Three phases of the project are in operation. They are:
- The Keystone Pipeline (Phase I), delivering oil from Hardisty, Alberta, over 3,456 kilometres (2,147 mi) to the junction at Steele City, Nebraska, and on to Wood River Refinery in Roxana, Illinois, and Patoka Oil Terminal Hub (tank farm) north of Patoka, Illinois, completed in June 2010.[3]
- The Keystone-Cushing extension (Phase II), running 468 kilometres (291 mi) from Steele City to storage and distribution facilities (tank farm) at Cushing, Oklahoma,[4] completed in February 2011.[5]
- The Gulf Coast Extension (Phase III), running 784 kilometres (487 mi) from Cushing to refineries at Port Arthur, Texas was completed in January 2014,[6][7] and a lateral pipeline to refineries at Houston, Texas and a terminal will be completed mid-2016, going online the following year.[8]
The proposed Keystone XL Pipeline (Phase IV) would have essentially duplicated the Phase I pipeline between Hardisty, Alberta, and Steele City, Nebraska,[9] with a shorter route and a larger-diameter pipe. It would run through Baker, Montana, where American-produced light crude oil from the Williston Basin (Bakken formation) of Montana and North Dakota would be added[2] to the Keystone’s current throughput of synthetic crude oil (syncrude) and diluted bitumen (dilbit) from the oil sands of Canada. However, after more than six years of review, President Barack Obama announced on November 6, 2015, his administration’s rejection of the fourth phase. The President-elect of the United States, Donald Trump, has stated that he would “absolutely approve it, 100 percent.”
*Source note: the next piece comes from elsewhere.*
K has 2 to 6 O at 2.54–3.08 Å (uncounted ones from 3.16); Na has 3 or 4 O at 2.17–2.63 Å; Tl has 2 to 4 O at 2.03–2.70 Å (uncounted ones from 2.55); Ag has 0 to 2 O at 2.04–2.19 Å; Hg has 1 or 2 O at 1.97–3.49 Å (uncounted ones from 2.79); Ag–Ag contacts of 2.68 Å; Tl–Ag contacts of 2.68 Å.
Volume 19.99 Å³/atom. Energy +11.0 meV/atom.
By those neighbours, the K polyhedra share corners and edges with one another and form chains; the Na polyhedra share corners and edges with one another and form chains; the Tl polyhedra share corners and edges with one another and form isolated groups; the Ag polyhedra share corners with one another and form isolated groups; the Hg polyhedra share corners with one another and form isolated groups. All the bonds between cations and anions together form isolated groups and a three-dimensional network.

S114, at +11.0 meV/atom, seen along a (left) and along b (right), with its conventional cell outlined. The bonds of K, Na and Tl to oxygen are left out.

The lowest state's formation energy from the elements is -0.776 eV per atom. It lies at +169.1 meV/atom against the lowest mixture of the competing phases that were tried. At 0 K in this potential, K7Na7Tl7Ag7Hg8O18 is unstable against decomposition into K2HgO2, KTlO, NaTlO2, Na5TlO4, Ag5Hg3 and Ag5Hg8. In this potential, at 100 and 200 K K7Na7Tl7Ag7Hg8O18 is unstable, and would split into Ag5Hg3, Ag5Hg8, K2HgO2, KTlO, Na5TlO4 and NaTlO2; at 300 K it is unstable, and would split into Ag5Hg8, Ag7Hg3, K2HgO2, KTlO, Na5TlO4 and NaTlO2; at 450 K it is unstable, and would split into Ag7Hg3, Hg, K2HgO2, KTlO, Na5TlO4 and NaTlO2; at 600 K it is unstable, and would split into Ag3Hg, K2HgO2, KTlO, Na5TlO4, NaTlO2 and Hg gas; at 750 and 900 K it is unstable, and would split into Ag, K2HgO2, K2NaTlO3, NaTlO2 and Hg gas.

The first two phases have the capacity to deliver up to 590,000 barrels per day (94,000 m3/d) of oil into the Mid-West refineries.[4] Phase III has capacity to deliver up to 700,000 barrels per day (110,000 m3/d) to the Texas refineries.[10] By comparison, U.S. oil production averaged 9,400,000 barrels per day (1,490,000 m3/d) in first-half 2015, with gross exports of 500,000 barrels per day (79,000 m3/d) through July 2015.